If we want to remove the data from these 3 folders, we will have to do it manually.

Configurations

There are 3 configurations in the configuration python file. There are parameters we might want to configure:

Submission Configuration:
  • skip_check_needs_submission: Skips running the pipeline if that model has already been submitted.
  • numerai_submit: Submits (or not) predictions using numerapi.
Indicators Configuration:
  • indicators_static: List of indicators with a non-configurable time interval.
  • indicators_dynamic: List of indicators with configurable time intervals.
  • static_lags: List of lags to create features for the indicators_static. The numbers are multiplied by the non-configurable time interval and casted to integer. Then shifts using the result value.
  • dynamic_lags: List of lags to create features for the indicators_dynamic. Just shifts.
  • dynamic_windows: Time intervals for the indicators_dynamic.
Data Configuration:
  • skip_download: Runs the pipeline without downloading the data from the provider (useful if we already did that).
  • static_data: Uses a folder with already downloaded data (train, validation and targets). Useful to train and validate at any time with the same data (needs to be placed in the folder manually). When using this option, live tickers to submit will be 0 (except if the 'static data' is the same as the one we get with a regular download during that week).
  • target_name: Name of the target column.
  • raw_data: Data provider name (currently just accepts 'yahoo').
  • transformation_type: Used to build features from the indicators.

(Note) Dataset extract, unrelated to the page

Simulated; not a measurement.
{"formula": "ScVSbO6", "space_group": "C2/c", "property": "magnetic ordering temperature, exchange couplings and magnons", "method": {"name": "r²SCAN+U (U = 1 eV on V) fit to collinear orders' energies, with a classical Monte Carlo", "program": "The DFT code and UppASD 6.0.2", "known_error": "On oxides and fluorides with a U it was mostly too low, and came within a quarter of the measured ordering temperature for 7 of 9 in our first test but only 1 of 11 in a second, where it gave 0.1 to 2 times the measured one, and it was far too high for a ferromagnetic iodide."}, "notes": ["These values belong to the calculated collinear order, which may well not be the real one, and another order would have others.", "The couplings are from the energies of collinear orders, with the relaxed crystal held. 16 runs were made, in cells of up to 36 atoms. The k-meshes have 24 to 48 points.", "The Curie–Weiss temperature is much rougher than an ordering temperature, and can have the wrong sign where couplings compete.", "A coupling's neighbours are the number of such pairs that an atom of its first site has, on average.", "With the same couplings, quantum spins S would have mean-field and Curie–Weiss temperatures (S + 1)/S times as large as these classical ones.", "With a U the couplings and magnons may still be too strong. Classical spins order too low, which can hide that in the temperature.", "The values leave out spin–orbit coupling.", "The remaining notes are on the crystal's structure and ground state.", "r²SCAN+U can choose the wrong magnetic order, or give one to a crystal that really has none.", "A U can give moments to a compound with one d electron that really has none, as it does the metal SrVO₃, and VO₂, whose ions really pair.", "With a U, an order of the d orbitals can distort a crystal far more than it really does."], "caution": "The crystal's structure or ground state is in some doubt; see the notes after the results.", "structure": {"cell": {"a": 5.007, "b": 8.902, "c": 9.111, "beta": 90.72}, "sites": [["Sc", "4a", 0, 0, 0], ["V", "4e", 0, 0.3375, 0.25], ["Sb", "4e", 0, 0.664, 0.25], ["O", "8f", 0.1491, 0.4955, 0.1336], ["O", "8f", 0.1692, 0.1719, 0.1328], ["O", "8f", 0.184, 0.1754, 0.6352]], "relaxed_in": "r²SCAN+U (U = 1 eV on V)", "starting_structure": "a calculated one from the Alexandria database"}, "values": {"curie_temperature_K": 12, "mean_field_temperature_K": 21, "curie_weiss_temperature_K": 21, "model_keeps_the_order": true, "magnon_bandwidth_meV": 21, "spin_wave_stiffness_meV_Å2": 22, "exchange_stiffness_pJ_per_m": 0.08, "mean_spins_with_what_they_induce_μB": {"V": 1.0}, "chief_couplings": [{"pair": "V–V", "distance_Å": 5.01, "neighbours": 2, "J_meV": 0.09}, {"pair": "V–V", "distance_Å": 5.11, "neighbours": 4, "J_meV": 1.25}, {"pair": "V–V", "distance_Å": 5.4, "neighbours": 2, "J_meV": 0.05}, {"pair": "V–V", "distance_Å": 5.4, "neighbours": 2, "J_meV": 0.01}, {"pair": "V–V", "distance_Å": 5.45, "neighbours": 2, "J_meV": 0.05}, {"pair": "V–V", "distance_Å": 7.32, "neighbours": 2, "J_meV": -0.04}]}, "ground_state": {"method": "r²SCAN+U", "program": "dft", "energy_above_hull_meV_per_atom": 71, "magnetic_order": "ferromagnetic", "kind_of_order_is_decided_in_this_method": false}, "notes_on_the_results": {"notes": ["They are fitted to E = −Σ J e·e over pairs of unit vectors, so a positive J favours parallel spins. There are 7 couplings, out to 9.1 Å, which take in those of longer bonds. Of the couplings, 1 is too small to tell from none, and taken as none. The fit has no separate term for 10 bonds within that reach, the shortest at 7.40 Å, so their couplings are either missing or taken in by others. The fit misses the energies by 0.00 meV per spin, where those energies span 5.2 meV per spin.", "All of one atom's couplings add up to: V +5.31 meV.", "In the model this order is stable against every small turn, so no spiral, canting or other order lies lower.", "The magnons are from linear spin-wave theory without anisotropy. Their stiffness is the geometric mean of three principal values that run from 2.9 to 97 meV Å².", "The remaining notes are on the crystal's structure and ground state.", "The crystal's relaxation began in space group P-31c with 18 atoms in the primitive cell, and didn't keep that symmetry.", "The magnetic order is undecided, since the lowest states are too close to rank with confidence.", "The gap depends on the order: in r²SCAN+U and on the same k-points, another state, with opposed spins and no net moment, has a gap that is 0.16 eV wider."]}, "run_times": {"this_property": ["r²SCAN+U single point, 2 runs (18 atoms, 48 k-points, spin-polarised): 18 to 20 s each on 4 vCPUs (AMD EPYC).", "r²SCAN+U single point, 14 runs (36 atoms, spin-polarised): from 12 s (24 k-points) to 30 s (36 k-points) on 16 vCPUs (AMD EPYC), summing to 4.6 min.", "UppASD, classical Heisenberg Monte Carlo temperature scan with the model's ground state and spin waves (2 spins and 14 couplings per cell, supercells of some thousands of spins): 32 s on 16 vCPUs (AMD EPYC).", "Together these used 85 vCPU-minutes."]}}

Currently accepts binning, zscoring and ranking.

Targets

We are creating our custom target but the pipeline uses the one provided by Numerai.

Future lines

Some ideas thay can be integrated in the pipeline or implemented using data generated by it:

  • Mean Decrease Accuracy for feature selection.
  • Era wise Time Series Purged Cross Validation for hyper-parameter tuning.
  • Add regularization to Z-Score and Rank transformations.
  • Try paid sources of data to generate features based on fundamentals or improve the quality of the ones based on price and volume.
  • Remove last x train eras or first x validation ones to avoid data leakage on the validation metrics.